If you're self-catering, consider timing your visit with the weekly market in Medina—Tuesdays and Fridays. Arrive early; by 11 am the best produce is gone. Look for pimentón de la Vera, smoked paprika that adds depth to simple scrambled eggs. Local honey, pale and fragrant, makes a perfect breakfast spread on toast. For meat, seek out the stall selling cochinillo—suckling pig that roasts to crackling perfection in village bread ovens. Many cottages still have these domed ovens; ask permission before using. Wood is scarce on the paramo, so bring a bag of olive wood scraps from Medina's hardware shops.
The Reality Check
Let's be clear: La Zarza is not for everyone. Mobile signal disappears entirely in parts of the village. The nearest doctor is 20 kilometres away. Winter visitors should carry snow chains; the road from Medina climbs 300 metres in just 8 kilometres, with hairpin bends that catch out even locals. August brings flies—harmless but persistent, they swarm any uncovered food. And yes, you will be stared at. Foreign visitors remain novel enough that children follow at a discreet distance, practising their English: "Hello, what is your name?" Repeat slowly and they'll beam like lottery winners.

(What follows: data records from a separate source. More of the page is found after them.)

Machine-learning estimates for known or invented materials:

1. Zr3La2In9 (Immm): ML-DFT (r2SCAN) interband ε2 (1.5 eV) 26.3
2. Al2Ga4CoPd18 (R-3m): ML-DFT (r2SCAN) interband ε2 (1.5 eV) 32.2
3. ZrSc3Ti2N3 (Immm): ML-DFT (r2SCAN) interband ε2 (1.5 eV) 16.8
4. Pt9CuAl2 (P-4m2): ML-DFT (r2SCAN) interband ε2 (1.5 eV) 27.1
5. SrRh2AlGe (P4/nmm): ML-DFT (r2SCAN) interband ε2 (1.5 eV) 21.3
6. Sc2Rh3Ga (R-3m): ML-DFT (r2SCAN) interband ε2 (1.5 eV) 30.7
7. CaIn2Te2 (Cmcm): ML-r2SCAN+rVV10 interband ε2 (1.5 eV) 6.9
8. La2ZnSi9 (R-3): ML-DFT (r2SCAN) interband ε2 (1.5 eV) 26.2
9. Zr4RuBi2 (I4/mcm): ML-DFT (r2SCAN) interband ε2 (1.5 eV) 24.8
10. YMgGaGe2 (P3m1): ML-DFT (r2SCAN) interband ε2 (1.5 eV) 21.4
11. Ta2CaGe2Bi2 (P21/m): ML-DFT (r2SCAN) interband ε2 (1.5 eV) 19.7
12. SrNi2As4 (I4/mmm): ML-DFT (r2SCAN) interband ε2 (1.5 eV) 18.2
13. Ca6Si2Ag2SnPd4 (C2/c): ML-DFT (r2SCAN) interband ε2 (1.5 eV) 19.5
14. Hf7Ti2PtC7 (I41/a): ML-DFT (r2SCAN) interband ε2 (1.5 eV) 21.0
15. SrRuNiSn2 (P-1): ML-DFT (r2SCAN) interband ε2 (1.5 eV) 17.2
16. Y2PdAl6 (P-1): ML-DFT (r2SCAN) interband ε2 (1.5 eV) 29.1
17. GdCuAl3 (I4mm): ML-DFT (r2SCAN) interband ε2 (1.5 eV) 29.2
18. ScTiCu4Ga2 (P4/mmm): ML-DFT (r2SCAN) interband ε2 (1.5 eV) 21.5
19. Rh2ZnCu (Fm-3m): ML-DFT (r2SCAN) interband ε2 (1.5 eV) 17.1
20. Y3Zr2Zn3 (P-62m): ML-DFT (r2SCAN) interband ε2 (1.5 eV) 24.5
21. MgZr4S5 (I4/m): ML-DFT (r2SCAN) interband ε2 (1.5 eV) 17.8
22. Zr4GaC2S (P-6m2): ML-DFT (r2SCAN) interband ε2 (1.5 eV) 21.9
23. Sc4Rh3Pd (R-3m): ML-DFT (r2SCAN) interband ε2 (1.5 eV) 12.0
24. CoSiZn (P63/mmc): ML-DFT (r2SCAN) interband ε2 (1.5 eV) 17.2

Yet for those willing to embrace the rhythms—church bells marking time, wheat fields measuring seasons, conversations conducted over garden walls—La Zarza offers something increasingly rare: a place where tourism hasn't replaced daily life, merely observes it. Come for three days, not three weeks. Walk the fields at dawn. Accept the invitation to dinner. Learn the Spanish for "another glass, please." Then leave before the village's quiet becomes too comfortable, before you start recognising every dog by name, before the paramo's vast sky makes everywhere else feel cramped.